In response to the question what things really get her back up, the mother of two answered, “The one thing that really exasperates me – is the fact that women who decide against having a career are respected less. And the fact that mothers who return to work immediately after having children are also looked on rather negatively.” On a professional level, too, Julia Jäkel is not afraid of facing conflict. In December 2012 she announced that Gruner + Jahr would be discontinuing three of their publications Financial Times Deutschland, Impulse and Börse Online. More than 3,000 employees lost their jobs. Jäkel was publicly bombarded with criticism for her decision, but somehow weathered the storm. “Ducking out,” she said, “would have been inappropriate for me.”
Christine Hohmann-Dennhardt – unrelenting in her fight for justice and integrity

Before Christine Hohmann-Dennhardt, born in 1950, moved to the German Constitutional Court, she was first a social welfare judge, then head of social services in Frankfurt and then she eventually became Minister of Justice and Minister of Science and Technology for the government of the Federal State of Hesse.
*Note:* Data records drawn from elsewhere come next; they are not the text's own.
| Compound | Symmetry | System | Functional | Remark | Result |
|---|---|---|---|---|---|
| tetragonal FePt2Ni9 | P4/mmm | Ga on the Pt site, 1 out of 8 | r2SCAN | - | DOS within ~0.4 eV of EF 0.865 states/eV per atom; spin polarisation in the vicinity of the Fermi level -63.51 %; net spin magnetic moment per cell 41.16 Bohr magnetons; maximum atom-resolved spin moment 3.197 Bohr magnetons |
| orthorhombic Ba2Mg2SiGe | Pmc2_1 | - | r2SCAN | - | calculated VBM–CBM gap 0.3 eV |
| tetragonal PdAg8 | I4/mmm | (1 1 0) surface plane, 12.1 Å thick | r²SCAN+SOC | - | work function Φ 4.3 eV |
| rhombohedral ordered Cd0.25Hg0.75Te | R3m | (11-20) surface plane, 11.5 Å thick | r2SCAN | - | calculated Eg (direct) 0.822 eV |
| MnFe2F8 | I-42m | (110) surface, 10.0 Å film | WC | not the ground state; doubtful: the result may owe much to the strain of another method's geometry | net magnetization 1.3 μB per atom |
| monoclinic ordered Sn0.25Ge0.75O2 | C2/m | vanadium on the Ge site (site 2 of 2), 1 out of 9 | LDA | - | net spin magnetic moment per cell 1 Bohr magnetons; maximum atom-resolved spin moment 1.061 Bohr magnetons |
| gamma-MoC | P-6m2 | Ga substituting for Mo, 1 in 18 | r2SCAN | - | ΔE_sub 4.3 eV |
| CaAlSi | I41md | (100) surface, 8.4 Å film | LDA | doubtful: it includes the strain energy of another functional's geometry | surface energy γ 1.1 J/m^2 |
| rhombohedral PtCu6 | R-3 | (10-11) surface plane, 12.9 Å thick | r2SCAN | - | DOS within ~0.2 eV of EF 0.334 states/eV per atom |
| PdAu2 | R-3m | (10-11) surface, 13.5 Å film | PET-OMAD-S (machine-learned potential) | - | surface energy γ 1.5 J/m^2 |
| hexagonal ZnTe | P6_422 | Pt on the Zn site, 1 out of 12 | PBEsol | doubtful | ΔE_sub 1.0 eV |
| tetragonal FeNi6 | I4/mmm | Li on the Ni site (site 3 of 3), 16.7% Li-doped | BLYP | - | DOS within ~0.4 eV of EF 1.137 states/eV per atom; spin polarisation in the vicinity of the Fermi level -49.79 %; net spin magnetic moment per cell 5.186 Bohr magnetons; maximum atom-resolved spin moment 2.531 Bohr magnetons |
| monoclinic YBiO3 | C2/c | Sn on the Bi site, 1 out of 8 | LDA | - | net spin magnetic moment per cell 1 Bohr magnetons; maximum atom-resolved spin moment 0.398 Bohr magnetons |
| orthorhombic Ge5Si2C | Cmm2 | neutral native Ge interstitial, 32-atom supercell | r²SCAN+SOC | - | DOS within ~0.4 eV of EF 0.212 states/eV per atom |
| trigonal Y3NiSn5 | P31m | Al on the Sn site (9-fold site), 1 out of 15 | HSE06 | - | DOS within ~0.4 eV of EF 0.449 states/eV per atom |
| trigonal TiWCo8Al2 | P3m1 | neutral vacancy on the Co sublattice (site 1 of 4), 36-atom supercell | r2SCAN | - | maximum atomic displacement in the host lattice 0.208 Å |
| tetragonal CaZrP | P4/nmm | (1 0 0) surface plane, 10.3 Å thick | r2SCAN | - | surface energy γ 1.3 J/m^2 |
| La3CSb | P63/mmc | (10-10) surface, 18.1 Å film | r2SCAN | - | DOS within ~0.2 eV of EF 1.021 states/eV per atom |
| La6BiSe5 | C2/m | Te substituting for Se (site 1 of 3), 1 in 15 | HSE06 | - | DOS within ~0.4 eV of EF 0.458 states/eV per atom |
| hexagonal Zn2WMoN4 | P-6m2 | - | r2SCAN | - | enthalpy of formation -0.4 eV atom⁻¹ |
| monoclinic MgCd3Zn2O6 | Cm | Hg on the Cd site (site 1 of 3), 1 out of 6 | HSE06 | - | calculated widest band gap in the vicinity of the Fermi level 1.623 eV; calculated HOMO-LUMO energy gap ΔEHL 1.623 eV |
| orthorhombic Ti4Ru2Fe4Ir2ZnGa3 | Fmm2 | - | PBEsol | - | crystal density 10.22 g cm⁻³; nearest-neighbor distance averaged over all atoms 2.552 Å; cell parameter a 8.374 Å; cell parameter along the b axis 8.375 Å; c lattice constant 11.83 Å; average distance from Ga to its 8 nearest neighbors 2.561 Å |
| tetragonal Cu2TlInS4 | I-4 | Sn on the Tl site, 1 out of 4 | PBEsol+D3(BJ) | doubtful: it includes the strain energy of another functional's geometry | ΔE_sub -0.1 eV |
| hexagonal ordered Zr0.5Ti0.5B2 | P6/mmm | (11-20) surface plane, 9.3 Å thick | BLYP | doubtful: it includes the strain energy of another functional's geometry | surface energy γ 2.9 J/m^2 |
| tetragonal Ti4CuBi2 | I4/mcm | (1 0 0) surface plane, 10.5 Å thick | HISS | - | work function Φ 4.4 eV |
| monoclinic AlIn2N2Sb | Cm | - | PBEsol | - | bulk modulus 95 GPa |
| orthorhombic Hf2SnGeO8 | Cmm2 | neutral Ge-on-Sn antisite defect, 48-atom supercell, referenced to the pure elements | r2SCAN | - | formation energy E_f 0.6 eV |
| monoclinic Ga7As3Sb4 | Cm | Pb on the Ga site (site 5 of 7), 1 out of 21 | PET-MAD-S 1.6 (machine-learned potential) | - | ΔE_sub 1.4 eV |
| monoclinic La6Ru2Zn | C2/m | (0 1 0) surface plane, 5.2 Å thick | PBEsol | - | surface energy γ 0.7 J/m^2 |
| monoclinic LaAgSeTe | P2_1/c | Co on the Ag site, 25% Co-doped | PBEsol | - | net spin magnetic moment per cell 2 Bohr magnetons; maximum atom-resolved spin moment 1.613 Bohr magnetons |
| Zr4Ti4Cu3Ag | I4mm | - | r2SCAN | - | enthalpy of formation 0.0 eV atom⁻¹ |
| orthorhombic Ti2Si3 | Fmmm | As on the Si site (site 1 of 2), 1 out of 18 | r²SCAN+SOC | - | DOS within ~0.4 eV of EF 0.357 states/eV per atom |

At the DFT (r2SCAN) level, Sn3Pd12Co (P4/mmm, #123) shows a ⟨q_Bader⟩(Co) of 0.61 e, a ⟨q_Bader⟩(Pd) of -0.27 e and a ⟨q_Bader⟩(Sn) of 0.88 e.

Her motives have always been the same ones says this mother of two children who in the meantime have grown up. “Counterbalancing inequalities, respecting others and setting up clear strategies that can be adhered to.” She does not challenge the fact that she was described by the media as Daimler’s “quota woman” with whom they would be able to clean up their image. Furthermore, “ I am personally for a gender balance quota,” she said in an interview, stating that it was her “private opinion” and that she was “not speaking on behalf of the company.”
Lencke Wischhusen – the young entrepreneur

The Chairperson of the Federation of Young Entrepreneurs thinks a gender balance quota is the wrong path to take, “For the quota interferes with the way we run our businesses and is an unnecessary regulation of the labour market.” The fact that women’s careers used to come to an abrupt halt due to the so-called glass ceiling no longer poses a problem for the younger generation of businesswomen. “I think the image in society has completely changed now and the more modern styles of management now rely much more on communication. The differences don’t really exist anymore and that is why I think that the glass ceiling will soon be a thing of the past.”
Stephanie Bschorr – champion of the gender balance quota

For a long time she was actually against any form of statutory regulation. Then however she arrived at the conclusion that a social rethink could only be brought about by massive intervention like the introduction of a statutory gender balance quota, as she once said in an interview. In 1992, after completing her studies in law Ms Bschorr, started work as a legal advisor at HTG WIrtschaftsprüfung, the auditing and tax consultancy. Today the mother of two owns 30 per cent of the company - a company in which, she says, there are “no gender issues”. This is illustrated by the fact that at all levels management it is simply a matter of course for men to take parenting leave or to go part-time - it is this kind of normality that Stephanie Bschorr would like everybody in the country to enjoy.